In order to accomplish the move, key grip Eddie Quinn built a small platform seat that was suspended from tracks mounted to the ceiling and capable of carrying both the "Panavized" Arriflex camera and operator Enrique Bravo. The platform was smoothly raised through the stairwell by means of an electric hoist and pulley system, pacing the actors as they climbed upward. Because there would be no way to hide lights or the shadows cast by the "floating" rig since the camera would reveal virtually 360 degrees of the space Roizman lit the stairwell entirely with Photofloods and strip lights aimed down through a draped muslin ceiling to create an overall soft-light effect.

The Exorcist was the fifth feature that Bravo, camera assistant Tom Priestly Jr., and second assistant Gary Miller had worked on with Roizman, and the cinematographer attests, "we knew each other like the backs of our own hands. Ricky, who had been a cameraman in Cuba before he came to the States, had the exact same sense of composition that I did. I never had to explain anything to him. Priestly was a great assistant, and wanted to be a cinematographer himself. I used to push him all the time, asking, ’When are you going to become an operator? Stop being so lazy!’ Having such experienced guys on the film was very helpful."

The set depicting Regan’s bedroom was constructed with a removable ceiling and flyaway walls on a raised gimbal (to allow for the various effects mechanics), and its appearance parallels the character’s ghastly transformation. Beginning as a typically cheery girl’s room, it later becomes a grim torture chamber. During the film’s lengthy exorcism finalé, as Karras and Merrin challenge the force of evil within the girl, the room was sparsely dressed, with careful art direction providing subliminal dread. "The room was designed to be very monochromatic by that point," Roizman explains. "The walls were a gray-taupe color and the bedsheets were neutral beige. The priests were dressed in black, which helped, but we stayed away from any pure white because it would have jumped out too much.
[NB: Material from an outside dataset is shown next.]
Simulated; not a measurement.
{"material": "amorphous Mo₇₇Si₂₃", "nominal_atomic_percent": {"Mo": 77.0, "Si": 23.0}, "how_its_cells_were_made": "The learned potential PET-MAD-S 1.6 cooled 6 melts of about 100 atoms (starting temperature 2300 to 2700 K) at 25 to 30 K/ps, with its pressure corrected to DFT's, to 45% of their starting temperature, and then to 300 K in a few ps. VASP, in r²SCAN at one k-point, without spin, then relaxed each glass's atoms and volume at 0 K. So fast a quench leaves more disorder than a real glass has, and the composition may really crystallise or unmix.", "cell": "Number 1 of 6. One cell's values scatter about the glass's.", "atoms_in_the_cell": {"Mo": 77, "Si": 23}, "structure": {"method": "A learned potential's quench, relaxed in r²SCAN by VASP.", "cubic_cell_side_angstrom": 11.491, "positions_angstrom": {"Mo": [[9.9, 4.19, 11.46], [7.71, 0.82, 4.96], [10.94, 1.68, 9.7], [9.71, 1.51, 6.82], [1.24, 9.7, 4.85], [9.82, 1.46, 3.61], [4.7, 2.8, 7.13], [10.59, 6.08, 8.31], [5.1, 8.65, 11.08], [8.94, 3.43, 9.15], [8.07, 3.08, 2.23], [6.06, 1.92, 9.42], [3.77, 10.86, 9.45], [7.28, 7.25, 0.43], [1.48, 0.69, 0.32], [7.39, 2.61, 6.98], [8.28, 0.36, 9.32], [1.18, 4.71, 9.92], [6.17, 10.08, 9.0], [5.79, 7.41, 2.62], [6.08, 9.96, 2.02], [3.17, 0.56, 4.78], [1.16, 6.86, 4.25], [3.67, 3.56, 3.01], [3.73, 4.82, 5.45], [9.13, 8.19, 6.56], [0.27, 3.26, 7.96], [4.29, 9.78, 6.31], [5.62, 2.38, 4.37], [10.23, 8.41, 3.81], [8.64, 5.78, 2.3], [7.93, 5.88, 7.35], [3.3, 6.21, 10.23], [3.47, 6.41, 3.3], [7.15, 9.39, 4.85], [0.37, 6.81, 11.18], [6.0, 0.02, 11.39], [1.63, 5.27, 1.58], [5.26, 7.11, 5.23], [7.18, 4.58, 11.37], [8.5, 0.09, 1.1], [6.52, 8.21, 7.2], [11.06, 10.83, 2.32], [10.23, 10.87, 10.8], [10.37, 1.74, 1.02], [4.07, 0.87, 2.17], [1.35, 2.15, 2.65], [2.26, 2.63, 5.94], [4.78, 5.5, 0.81], [4.85, 5.81, 7.65], [2.4, 2.01, 9.17], [3.84, 9.26, 3.62], [3.41, 10.21, 0.74], [10.48, 10.55, 8.0], [0.96, 5.28, 6.47], [10.78, 4.08, 2.61], [10.15, 10.56, 5.37], [1.32, 8.43, 2.26], [9.86, 8.46, 0.8], [9.12, 6.43, 10.34], [2.34, 8.69, 10.32], [6.07, 4.86, 3.1], [5.85, 0.34, 6.86], [1.96, 9.61, 7.76], [6.16, 6.7, 9.66], [7.76, 6.67, 4.67], [2.88, 7.55, 6.14], [0.15, 8.08, 6.57], [4.49, 3.89, 9.87], [11.22, 3.02, 5.16], [0.73, 0.64, 7.02], [8.47, 3.74, 4.69], [8.61, 8.65, 9.1], [10.23, 5.93, 5.12], [11.22, 8.56, 9.48], [3.02, 3.29, 0.51], [5.65, 2.75, 0.94]], "Si": [[1.05, 11.14, 9.52], [3.31, 7.55, 1.06], [7.71, 9.71, 11.12], [8.09, 10.56, 7.06], [1.58, 6.97, 8.47], [2.01, 10.97, 2.74], [5.44, 11.17, 4.25], [4.2, 8.24, 8.5], [11.01, 6.59, 2.15], [9.72, 4.16, 6.85], [0.62, 9.68, 0.29], [8.71, 10.56, 3.3], [0.56, 0.65, 4.52], [8.06, 8.3, 2.63], [0.65, 3.15, 0.27], [3.93, 1.26, 11.04], [6.64, 4.34, 8.82], [2.78, 4.29, 7.96], [6.25, 4.63, 5.73], [1.51, 4.38, 4.05], [3.29, 0.57, 7.3], [6.6, 0.94, 2.46], [8.04, 2.16, 11.19]]}}, "density": {"method": "The volume that VASP's r²SCAN gave after the learned potential's quench.", "known_error": "Against 31 measured amorphous metals it was 3% high on average, and its root-mean-square error in a change was 9%.", "g_per_cm3": 8.79}, "resistivity": {"method": "Calculated by the Kubo–Greenwood formula, in r²SCAN without spin, by our plane-wave PAW DFT code, at 500 eV on a shifted 3×3×3 mesh. The formula's delta function is broadened to a half-width of 0.1 eV at 1/e of its height. The conductivity is averaged over the axes. The structure is VASP's relaxed one, with no thermal motion, so the temperature enters only by the Fermi function. Spin–orbit coupling, localisation beyond the cell, and a real sample's impurities, voids and surfaces are left out.", "known_error": "It narrowly missed our bar on 93 measured amorphous metals with under 40% of Mn, Fe and Co. It was about 10% low on average, and the root-mean-square error of the logarithm was 26% (32% among films), against 53% for one constant. By a split made afterwards, the 71 that are based on transition metals give 21% against 28%, with 83% of clearly different pairs in the right order, where our bar is 85%. All ten that measure over 300 µΩ cm came out at 0.4 to 0.7 of that. Only one of the 93 held nitrogen, and none was a boride or phosphide of an early transition metal.", "cautions": ["Some of these results are doubtful; see the notes after them."], "at_300_k_microohm_cm": 132.0, "at_other_broadenings_microohm_cm": {"0.05 eV": 138.0, "0.2 eV": 129.0, "0.4 eV": 127.0}, "notes_on_the_results": {"cautions": ["In this cell, the program found no broadening at which the conductivity is level at 300 K.", "Among the checked alloys that were calculated at 100 to 200 µΩ cm, one constant did as well as this method (22%), so a small difference from another such alloy may not be real."]}}, "density_of_states": {"method": "Our sums over the same levels, in r²SCAN without spin, by our plane-wave PAW DFT code, each broadened by exp(−x²/s²) with s = 0.15 eV, and counting both spins.", "known_error": "It wasn't checked against measurements. A measured Sommerfeld coefficient is larger than the bare one, by the electrons' coupling to vibrations and spins.", "at_the_fermi_level_per_ev_and_atom": 0.68}, "run_times": ["r²SCAN ground state and Kubo–Greenwood sums in our DFT code (100 atoms): 212 s on 16 vCPUs (AMD EPYC)."]}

In toning everything down like that, the only real color in the room became the skin tones an effect I personally like very much. This sequence has an almost black-and-white feeling, yet there is subtle color there. In the rest of the picture we let the colors play normally."

Heat and lighting became key issues throughout the exorcism sequence. In the story, the paranormal activities leave the bedroom frighteningly frigid, and since the authenticity-obsessed Friedkin wanted to see the performers’ breath vapor, the set was built in a refrigerated room ironically dubbed "The Cocoon." The crew kept the room at a temperature of about -20°F, making heavy coats a necessity for anyone working in the space. "We did some tests with the temperature at about 25 degrees, and you could see some breath, but it wasn’t really enough," Roizman says. "When the lights were turned on, their heat warmed the room so quickly that we couldn’t even get a single take. The breath showed up fine at zero, but Friedkin wanted the actors to really feel the cold because he thought it would help their acting. An actor on his knees for 20 minutes at minus 20 degrees is really going to feel the cold."